New York State has high electricity rates, and a Con Edison proposal could see rates raise further, by more than 17%, if approved by the New York State Public Service Commission. Three non-profits in Brooklyn have partnered to form Barrio Solar, an organization that aims to take some of the sting away from high bills faced by Brooklyn residents by helping them to go solar.
The campaign is open to all Brooklyn residents who own a 1- to 4-family house, and participants will receive free solar consultation from non-profits and discounted pricing through a solar purchasing group. For those who live in apartments or whose roof is not oriented for solar, Barrio Solar can connect them with local community solar projects that provide guaranteed utility bill savings.

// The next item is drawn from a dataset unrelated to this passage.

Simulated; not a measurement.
{"formula": "Zn3InGaO6", "space_group": "Cm", "property": "Bader charges", "method": {"name": "r²SCAN, with Bader's analysis of the density", "program": "our DFT code", "known_error": "In our tests on over 100 crystals, our DFT code's and VASP's mean charges of an element differed by 0.01 e in the median, and by about 0.3 e at most, in perchlorates, where our DFT code's match a calculation with all the electrons."}, "notes": ["Sites are numbered by element in the order of the structure's list, and are given only where an element's atoms differ by 0.05 e or more.", "A Bader charge is not an oxidation state: in a salt it's usually smaller, and in an alloy it also counts how the atoms share the space.", "Our own script averages the atoms' charges, and gives any maximum of the density on a bond between two like atoms of a non-metal or metalloid to those atoms.", "The remaining notes are on the crystal's structure and ground state.", "The gap of an oxide of Zn, Cd, In or tetravalent Sn in r²SCAN is often half the real one."], "structure": {"cell": {"a": 27.829, "b": 3.276, "c": 11.397, "beta": 94.04}, "sites": [["Zn", "2a", 0, 0, 0], ["Zn", "2a", 0, 0, 0.4922], ["Zn", "2a", 0.0903, 0, 0.3397], ["Zn", "2a", 0.1863, 0, 0.0253], ["Zn", "2a", 0.1886, 0, 0.5268], ["Zn", "2a", 0.278, 0, 0.3732], ["Zn", "2a", 0.2821, 0, 0.876], ["Zn", "2a", 0.4981, 0, 0.2429], ["Zn", "2a", 0.4999, 0, 0.7431], ["Zn", "2a", 0.5948, 0, 0.0961], ["Zn", "2a", 0.7778, 0, 0.1225], ["Zn", "2a", 0.7828, 0, 0.6214], ["In", "2a", 0.3889, 0, 0.0594], ["In", "2a", 0.3903, 0, 0.5582], ["In", "2a", 0.8884, 0, 0.3086], ["In", "2a", 0.8918, 0, 0.8096], ["Ga", "2a", 0.0911, 0, 0.8452], ["Ga", "2a", 0.5942, 0, 0.5933], ["Ga", "2a", 0.6843, 0, 0.2747], ["Ga", "2a", 0.6901, 0, 0.7721], ["O", "2a", 0.0188, 0, 0.33], ["O", "2a", 0.0225, 0, 0.8318], ["O", "2a", 0.1011, 0, 0.518], ["O", "2a", 0.1054, 0, 0.0022], ["O", "2a", 0.1743, 0, 0.8415], ["O", "2a", 0.1824, 0, 0.3565], ["O", "2a", 0.2593, 0, 0.0319], ["O", "2a", 0.2604, 0, 0.5415], ["O", "2a", 0.3497, 0, 0.3873], ["O", "2a", 0.3517, 0, 0.8828], ["O", "2a", 0.4273, 0, 0.2324], ["O", "2a", 0.4305, 0, 0.7316], ["O", "2a", 0.5213, 0, 0.0829], ["O", "2a", 0.5242, 0, 0.5825], ["O", "2a", 0.5997, 0, 0.7631], ["O", "2a", 0.6104, 0, 0.2673], ["O", "2a", 0.6706, 0, 0.6137], ["O", "2a", 0.6782, 0, 0.1121], ["O", "2a", 0.7565, 0, 0.286], ["O", "2a", 0.7576, 0, 0.7851], ["O", "2a", 0.8495, 0, 0.1346], ["O", "2a", 0.8525, 0, 0.6379], ["O", "2a", 0.9291, 0, 0.9828], ["O", "2a", 0.9295, 0, 0.4825]], "relaxed_in": "r²SCAN", "starting_structure": "a calculated one from the Open Quantum Materials Database"}, "values": {"mean_charges_e": {"Zn": 1.31, "In": 1.95, "Ga": 1.95, "O": -1.3}, "charges_of_unlike_sites_e": {"O1": -1.29, "O2": -1.31, "O3": -1.32, "O4": -1.31, "O5": -1.32, "O6": -1.33, "O7": -1.29, "O8": -1.29, "O9": -1.3, "O10": -1.3, "O11": -1.3, "O12": -1.3, "O13": -1.28, "O14": -1.3, "O15": -1.34, "O16": -1.3, "O17": -1.31, "O18": -1.32, "O19": -1.3, "O20": -1.3, "O21": -1.3, "O22": -1.3, "O23": -1.3, "O24": -1.3}, "mean_basin_volumes_Å3": {"Zn": 10.4, "In": 11.7, "Ga": 8.1, "O": 13.1}}, "ground_state": {"method": "r²SCAN", "program": "our DFT code", "energy_above_hull_meV_per_atom": 16, "magnetic_order": "none"}, "run_times": {"this_property": ["Our DFT code, r²SCAN single point with Bader charges (44 atoms, 96 k-points): 65 s on 16 vCPUs (AMD EPYC)."]}}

The first 25 low- to moderate-income (LMI) homeowners that sign up will receive a campaign-specific incentive of $3,500 to apply toward the upfront cost of solar panels or roof repairs, Barrio reports. This subsidy is available to homeowner households earning up to 100% of the Area Median Income.
The non-profits that formed Barrio Solar are the Fifth Avenue Committee (FAC), Neighbors Helping Neighbors, and Solar One. FAC is a community development corporation that’s been around for 44 years. Its mission is to advance economic, social, and racial justice in New York City through integrated, community- centered affordable housing, grassroots organizing, policy advocacy, and transformative education, training, and services. FAC works to benefit over 5,500 LMI New Yorkers annually with its services.
Neighbors Helping Neighbors is a housing counseling agency founded in 1990. The organization promotes racial justice and housing stability for low to moderate income residents. And, Solar One runs educational programs to educate New Yorkers on the the benefits of clean energy. The organization is focused on education, workforce training, and technical assistance to fosters sustainability and resiliency in diverse urban environments. Solar One has facilitated more than 700 solar projects in the NYC metro region since 2014, primarily in low-income communities.